Edward M. Eveld - The Kansas City Star

December 04, 2009 07:15 AM

With their local opportunities exhausted, some job seekers are finding work far from home — so far away, in fact, that they can return to their families only on weekends.

Come Sunday night, they hit the road or head to the airport and start all over again. It is a grind that many area families are enduring week after week, month after month, all the more difficult during the holiday season.

The result is a little discussed fallout of the recession, of the housing crash, of this long and enduring stretch of high unemployment: separated families.

The spouses at home, often the women, have been referred to as "recession widows."

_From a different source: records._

Computed values

Compound, Space group, System, Functional, Remark, Result, experiment
Nb₂GeSn, P-6m2, -, GGA-PBE, -, formation energy from the elements -0.11 eV/atom, -
CdCo2O4, Pmmn, -, r²SCAN, doubtful, conduction-band effective mass 0.71 m₀, -
Fe₂GaO₄, Imma, +2.4% biaxial strain in the (001) plane, GGA-PBE, -, atomic volume 10.9 Å³/atom, -
PbGeSi₄N₈, F-43m, -, GFN1-xTB (tight binding), -, conduction-band effective mass 0.37 m₀, -
In₃GaSe₃S, P3m1, at 2 GPa, PET-OMAD-S+D3(BJ) (machine-learned potential), -, minimum optical phonon frequency ω_min at the Γ point (imaginary modes negative) 23.58 cm^-1, -
Cd₃Hg₂S₃Se₂, R3m, -, PET-MAD-S 1.6+D3(BJ) (machine-learned potential), -, G_VRH 13.04 GPa; Hill Young's modulus EH 36.30 GPa; elastic modulus C11 78.44 GPa; elastic modulus C12 46.76 GPa; elastic modulus C13 42.46 GPa; elastic modulus C33 82.33 GPa, -
rutile TiO₂, -, "+3% uniaxial strain along [001], other dimensions held", GGA-PBEsol, -, nearest-neighbor distance averaged over all atoms 1.973 Å; distance from titanium to the closest atom in its first coordination shell 1.973 Å; d_max from Ti to its first coordination shell 1.984 Å, -
CoPd₃Fe₂, Amm2, -, GGA-PBEsol, -, D(E) averaged from about 0.2 eV below to about 0.2 eV above EF 0.995 states/eV per atom; spin polarization ratio near the Fermi energy -72.16 %; highest spin moment of any atom 2.846 μ_B, -
Nb₂S₃Se, P3m1, -, rev-vdW-DF2, -, ρ_calc 4.981 g/cm3; nearest-neighbor distance averaged over all atoms 2.498 Å; cell parameter a 3.355 Å; cell parameter along the c axis 12.35 Å; average Nb-site bond length (6 nearest neighbors) 2.510 Å, -
Sc₂InAlO₆, R3, +1% biaxial strain in the (0001) plane, GGA-PBE, -, atomic volume 11.5 Å³/atom, -
beta-HgS, -, -, HSEsol, -, calculated lowest direct band-gap energy E_dir 0.290 eV, "HgS (F-43m): optical gap = 0.54 eV (film, absorption edge from transmission and reflection)"
GeSi₄, C2/m, -, PET-OMat-S (machine-learned potential), -, Debye characteristic temperature from elastic data 527.5 K, -
K₂PtC₂, P-3m1, -, GGA-PBE, without LO-TO splitting, highest optical phonon frequency at Γ 1782 cm^-1, "highest zone-centre phonon = 1840 cm⁻¹ (powder, Raman)"
TiAl2NbCo8, R3m, -, GGA-PBEsol, -, total magnetic moment per atom 0.47 μ_B/atom, -
RbF, F-43m, -, GGA-PBEsol, -, ε(0) 4.0, "RbF (NaCl structure, Fm-3m): static permittivity = 6.5 (300 K, 500 Hz to 20 MHz)"
TlAgI₂, P4/mmm, -, GGA-PBEsol, without LO-TO splitting, highest optical phonon frequency at Γ 105 cm^-1, -
Hf3Si3N8, R-3m, -, GGA-PBE, -, conduction-band effective mass 0.50 m₀, -
ZnO, P42/mnm, at 3 GPa, GGA-PBEsol, -, ΔV/V -2.203 %, -
Sc3FeBC3, Cm, -, GGA-PBE, -, total magnetic moment per atom 0.14 μ_B/atom, -
B2 YAu, Pm-3m, -, PET-OMAD-S (machine-learned potential), -, polycrystalline longitudinal sound velocity 3.563 km s⁻¹; vt (polycrystal) 1.799 km s⁻¹; Debye characteristic temperature from elastic data 213.3 K, -
Bi₂Sc₂Se₃Te₃, Cm, -, PBE+D3(BJ), -, formation energy from the elements -0.75 eV/atom, -
W₂Nb₂SeTe₇, Pm, -, rev-vdW-DF2, -, average Nb-site bond length (8 nearest neighbors) 2.824 Å, -
wurtzite MgO, P6₃mc, -, r2SCAN+D4, -, directionally averaged hole effective mass (harmonic mean) 1.083 m₀, -
SnSi2, Fm-3m, -, GGA-PBEsol, -, calculated band gap Eg 0.00 eV, -
stannite Cu₂HgSnSe₄, I-42m, +0.75% shear strain between [001] and [110], GGA-PBE, -, nearest-neighbor distance averaged over all atoms 2.501 Å; distance from mercury to the closest atom in its first coordination shell 2.721 Å; d_max from Hg to its first coordination shell 2.721 Å, -
wurtzite InSb, P6₃mc, +0.8% biaxial strain in the (0001) plane, GGA-PBE, without LO-TO splitting, highest optical phonon frequency at Γ 162 cm^-1, "unstrained InSb (zincblende, F-43m): highest zone-centre phonon = 179.6 cm⁻¹ (300 K, polarized micro-Raman)"
VCuBr₂F, P2/m, at 5 GPa, DFT-LDA, -, total magnetic moment per atom 0.60 μ_B/atom, -
ScGa₃O₆, Cm, -, MACE-MPA-0 (machine-learned potential), -, atomic volume 10.9 Å³/atom, -
PtSn₄, Ccce, -, TPSS, doubtful: it includes the strain energy of another functional's geometry, formation energy from the elements -0.31 eV/atom, -
Bi₂RuVO₆, P4/mmm, at 4 GPa, r²SCAN, doubtful, total magnetic moment per atom 0.07 μ_B/atom, -
NaAgLu2O4, I-4m2, -, AM05, -, formation energy from the elements -2.50 eV/atom, -
AuS, P63mc, -, GGA-PBEsol, -, cell parameter a 3.812 Å; cell parameter along the c axis 6.765 Å; ρ_calc 8.937 g/cm3, -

Janet Greene of Overland Park certainly has that single-parent feeling from time to time. Her husband, Ken, took a job in Chicago after a consolidation at Verizon Business cost him his position as a vice president for sales engineering.

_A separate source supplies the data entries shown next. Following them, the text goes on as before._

{"compound": "ZrSe2", "system": "sheet, +2.4% uniaxial strain along a shortest lattice vector", "method": "PBEsol", "energy difference ΔE with respect to the unstrained lattice [meV atom⁻¹]": 4.401, "in-plane uniaxial stress (+ tensile, − compressive) [N/m]": 1.463}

MgPb2O3 (P4mm)
functional: rev-vdW-DF2
heat of formation: -1.62 eV atom⁻¹

AuPdIn8 (#21)
functional: GGA-PBE
heat of formation: -0.17 eV atom⁻¹

CoNiPCl (#156)
functional: GGA-PBE
heat of formation: -0.12 eV atom⁻¹

SnSe (F-43m)
functional: MACE-MPA-0 (machine-learned potential)
remark: doubtful: it includes the strain energy of another functional's geometry
heat of formation: -0.21 eV atom⁻¹
experimental value: SnSe (Pnma): formation enthalpy -88.6 kJ/mol

TaMo5N6 (C2/m)
functional: GGA-PBE
remark: doubtful: it includes the strain energy of another functional's geometry
heat of formation: -0.55 eV atom⁻¹

Sc4YInN6 (#12)
functional: r²SCAN
remark: doubtful: it includes the strain energy of another functional's geometry
heat of formation: -1.76 eV atom⁻¹

NbSbBr (#160)
functional: PET-MAD-S 1.6 (machine-learned potential)
remark: doubtful: it includes the strain energy of another functional's geometry
heat of formation: -0.44 eV atom⁻¹

HfTa3Si4 (#25)
functional: DFT-LDA
remark: doubtful: it includes the strain energy of another functional's geometry
heat of formation: -0.34 eV atom⁻¹

NaLaZr2O6 (#44)
functional: GGA-PBEsol
heat of formation: -3.24 eV atom⁻¹

GaAl4As4P (#160)
functional: GGA-PBEsol
heat of formation: -0.43 eV atom⁻¹

Sc3YIn2Ga3As9 (#157)
functional: GGA-PBEsol
heat of formation: -0.54 eV atom⁻¹

CaLaNi2S6 (Fm-3m)
functional: revPBE
remark: doubtful: it includes the strain energy of another functional's geometry
heat of formation: -0.72 eV atom⁻¹

NaLaBiI (#123)
functional: GGA-PBE
heat of formation: -1.09 eV atom⁻¹

InAuS3 (#15)
functional: RPBE+D3
remark: doubtful: it includes the strain energy of another functional's geometry
heat of formation: -0.28 eV atom⁻¹

AlB5N3P3 (#8)
functional: DFT-LDA
remark: doubtful: it includes the strain energy of another functional's geometry
heat of formation: -0.50 eV atom⁻¹

InGaS2 (#6)
functional: PBE+D3(BJ)
heat of formation: -0.64 eV atom⁻¹

WTi2VSe8 (#35)
functional: r2SCAN+rVV10
remark: doubtful: it includes the strain energy of another functional's geometry
heat of formation: -0.80 eV atom⁻¹

TiGe2O6 (C222)
functional: GGA-PBE
remark: doubtful: it includes the strain energy of another functional's geometry
heat of formation: -1.99 eV atom⁻¹

TiMo2ReS8 (P3m1)
functional: PBE+D3(BJ)
heat of formation: -0.93 eV atom⁻¹

Be2ZnCd3SSe5 (P3m1)
functional: PET-OMAD-S (machine-learned potential)
heat of formation: -0.58 eV atom⁻¹

Mn5NiO8 (#166)
functional: GGA-PBEsol
remark: not the ground state; doubtful: the cells may be in different spin or electronic states, so their differences needn't come from the stated change
heat of formation: -1.64 eV atom⁻¹

NbPtSe4 (#10)
functional: rVV10
heat of formation: -0.44 eV atom⁻¹

NaV2O5 (Pmmn)
functional: GGA-PBEsol
heat of formation: -2.39 eV atom⁻¹

LaGaO3 (#221)
functional: RPBE+D3
remark: doubtful: it includes the strain energy of another functional's geometry
heat of formation: -2.50 eV atom⁻¹

zinc-blende GaSb
functional: GGA-PBEsol
heat of formation: -0.12 eV atom⁻¹
experimental value: formation enthalpy -41.8 kJ/mol, or -0.217 eV/atom (298 K)

Ga4PAs2Sb (#25)
functional: MACE-MPA-0 (machine-learned potential)
heat of formation: -0.30 eV atom⁻¹

CaPbHf2O6 (#25)
functional: MACE-MPA-0 (machine-learned potential)
heat of formation: -3.09 eV atom⁻¹

SiSnO4 (#115)
functional: WC
heat of formation: -1.79 eV atom⁻¹

Nb3Mo3Al2 (#155)
functional: GGA-PBEsol
heat of formation: -0.23 eV atom⁻¹

TiZrBi2Br2, atomically thin sheet
functional: vdW-DF-cx
remark: doubtful: it includes the strain energy of another functional's geometry
heat of formation: -0.59 eV atom⁻¹

Mo2Se3Te (#164)
functional: PET-OMat-S+D3(BJ) (machine-learned potential)
heat of formation: -0.56 eV atom⁻¹

In8N5P3 (#156)
functional: PET-OMat-S (machine-learned potential)
heat of formation: 0.07 eV atom⁻¹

"I try to get everything done I possibly can do during the week so we can have the weekends together," Janet said. "He gets home late Friday and leaves about 5 on Sunday, so that's not a whole lot of time."

The Greenes, with two daughters in high school, have been making this arrangement work since April. They are thankful for Ken's job and for the income, but the long-term separation is a hardship they never expected.

"It's the being-away time," Ken said. "It's the fact that I'm essentially living out of a suitcase."

One alternative, of course, would be to pull up stakes, a choice that families fear might end up badly.

"Do I move my family in a volatile economy?" Ken said.